### Assigned task
List every grocery or retail company named in the text below about the merger of Kroger and Albertsons.

### Excerpt

┌──

With two of the largest grocery networks in the country, Kroger and Albertsons already benefit from considerable economies of scale, self-distribution infrastructure, and large private label businesses. Consolidating central headquarters and administrative staff won’t get them to $1 billion in savings. It’s also not clear that this merger will deliver dramatic new productive efficiencies to Kroger and Albertsons’ supply chains, especially since integrating systems will bring some challenges and inefficiencies.

But by consolidating more customers and sales under one roof, the deal will give Kroger more bargaining power over suppliers. The primary, and perhaps only, rationale behind this merger is that a combined Kroger and Albertsons will have more monopsony power to squeeze suppliers for lower prices, as Walmart can. That is where most of the savings will come from.

The anticompetitive risks to suppliers of combining two large direct competitors supersedes whatever potential efficiencies exist under merger law. The Supreme Court and lower courts have repeatedly rejected the efficiencies defense for an otherwise illegal merger. The regional loss of direct competition for grocery customers plus the harms to suppliers and workers are more than enough to block this deal.

└──

### Information provided

┌──

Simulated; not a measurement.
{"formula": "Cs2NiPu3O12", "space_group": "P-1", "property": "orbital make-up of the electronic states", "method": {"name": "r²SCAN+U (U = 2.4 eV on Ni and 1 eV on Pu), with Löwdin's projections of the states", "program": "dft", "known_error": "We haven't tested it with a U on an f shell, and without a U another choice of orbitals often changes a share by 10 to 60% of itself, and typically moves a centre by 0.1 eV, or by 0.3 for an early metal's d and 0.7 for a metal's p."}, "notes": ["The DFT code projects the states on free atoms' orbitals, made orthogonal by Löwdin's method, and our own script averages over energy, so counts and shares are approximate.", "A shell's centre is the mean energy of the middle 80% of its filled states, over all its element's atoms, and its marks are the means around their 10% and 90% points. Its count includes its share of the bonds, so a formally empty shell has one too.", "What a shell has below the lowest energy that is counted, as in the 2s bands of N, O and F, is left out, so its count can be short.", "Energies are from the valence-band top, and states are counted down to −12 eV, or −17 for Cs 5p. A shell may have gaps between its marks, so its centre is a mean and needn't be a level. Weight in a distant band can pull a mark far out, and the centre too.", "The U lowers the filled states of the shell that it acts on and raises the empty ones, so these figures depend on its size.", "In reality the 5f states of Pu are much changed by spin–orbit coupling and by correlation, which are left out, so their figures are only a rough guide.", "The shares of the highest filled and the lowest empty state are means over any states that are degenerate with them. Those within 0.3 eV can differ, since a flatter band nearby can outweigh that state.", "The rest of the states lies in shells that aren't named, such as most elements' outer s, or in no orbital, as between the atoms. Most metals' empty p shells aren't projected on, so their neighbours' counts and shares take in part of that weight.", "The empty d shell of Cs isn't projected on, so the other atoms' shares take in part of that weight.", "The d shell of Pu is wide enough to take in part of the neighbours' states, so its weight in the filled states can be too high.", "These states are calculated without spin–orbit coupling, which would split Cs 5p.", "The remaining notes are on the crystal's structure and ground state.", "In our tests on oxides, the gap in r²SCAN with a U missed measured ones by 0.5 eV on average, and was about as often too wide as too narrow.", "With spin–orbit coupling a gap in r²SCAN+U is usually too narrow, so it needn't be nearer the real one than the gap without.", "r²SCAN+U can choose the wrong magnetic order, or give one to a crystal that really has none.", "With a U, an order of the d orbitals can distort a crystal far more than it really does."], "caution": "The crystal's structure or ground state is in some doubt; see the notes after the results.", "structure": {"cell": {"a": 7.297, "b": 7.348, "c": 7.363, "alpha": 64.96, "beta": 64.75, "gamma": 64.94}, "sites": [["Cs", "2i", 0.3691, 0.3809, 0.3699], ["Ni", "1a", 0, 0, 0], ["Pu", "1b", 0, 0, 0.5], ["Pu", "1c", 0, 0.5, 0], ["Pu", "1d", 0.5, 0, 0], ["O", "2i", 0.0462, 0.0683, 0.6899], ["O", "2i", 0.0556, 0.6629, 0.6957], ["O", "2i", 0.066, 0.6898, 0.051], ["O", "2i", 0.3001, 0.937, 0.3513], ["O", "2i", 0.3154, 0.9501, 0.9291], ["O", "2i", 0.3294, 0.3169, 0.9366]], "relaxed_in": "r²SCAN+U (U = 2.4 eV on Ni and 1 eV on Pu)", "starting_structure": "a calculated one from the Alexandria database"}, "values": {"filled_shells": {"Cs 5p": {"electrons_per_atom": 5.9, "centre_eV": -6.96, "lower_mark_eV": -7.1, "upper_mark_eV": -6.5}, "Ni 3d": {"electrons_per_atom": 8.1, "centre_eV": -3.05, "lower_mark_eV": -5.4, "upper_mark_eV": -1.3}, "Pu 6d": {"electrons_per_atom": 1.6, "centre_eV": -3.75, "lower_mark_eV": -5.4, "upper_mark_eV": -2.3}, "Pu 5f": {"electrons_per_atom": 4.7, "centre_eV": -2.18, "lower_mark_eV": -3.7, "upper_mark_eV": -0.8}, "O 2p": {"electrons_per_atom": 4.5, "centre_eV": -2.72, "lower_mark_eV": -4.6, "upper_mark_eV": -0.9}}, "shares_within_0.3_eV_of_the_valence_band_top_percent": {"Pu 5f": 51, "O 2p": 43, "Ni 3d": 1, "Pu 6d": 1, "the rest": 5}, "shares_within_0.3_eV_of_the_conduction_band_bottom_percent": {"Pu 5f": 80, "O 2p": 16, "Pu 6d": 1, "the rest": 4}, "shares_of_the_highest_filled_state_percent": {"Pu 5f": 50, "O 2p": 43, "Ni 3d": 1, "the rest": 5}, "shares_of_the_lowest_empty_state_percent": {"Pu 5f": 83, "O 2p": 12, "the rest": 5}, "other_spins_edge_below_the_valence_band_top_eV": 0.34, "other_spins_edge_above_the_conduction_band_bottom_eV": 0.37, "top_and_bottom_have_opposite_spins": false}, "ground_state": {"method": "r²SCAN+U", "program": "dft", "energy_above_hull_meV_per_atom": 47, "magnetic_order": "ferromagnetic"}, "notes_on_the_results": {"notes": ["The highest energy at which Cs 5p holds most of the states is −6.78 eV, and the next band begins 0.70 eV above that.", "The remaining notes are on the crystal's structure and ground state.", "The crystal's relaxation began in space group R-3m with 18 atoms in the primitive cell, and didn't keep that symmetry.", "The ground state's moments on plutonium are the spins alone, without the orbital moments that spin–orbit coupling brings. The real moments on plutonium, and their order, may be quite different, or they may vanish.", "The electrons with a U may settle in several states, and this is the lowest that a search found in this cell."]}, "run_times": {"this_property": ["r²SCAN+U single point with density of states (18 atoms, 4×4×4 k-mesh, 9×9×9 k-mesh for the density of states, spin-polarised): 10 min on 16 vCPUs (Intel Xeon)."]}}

└──

### The completed task
Kroger, Albertsons, Walmart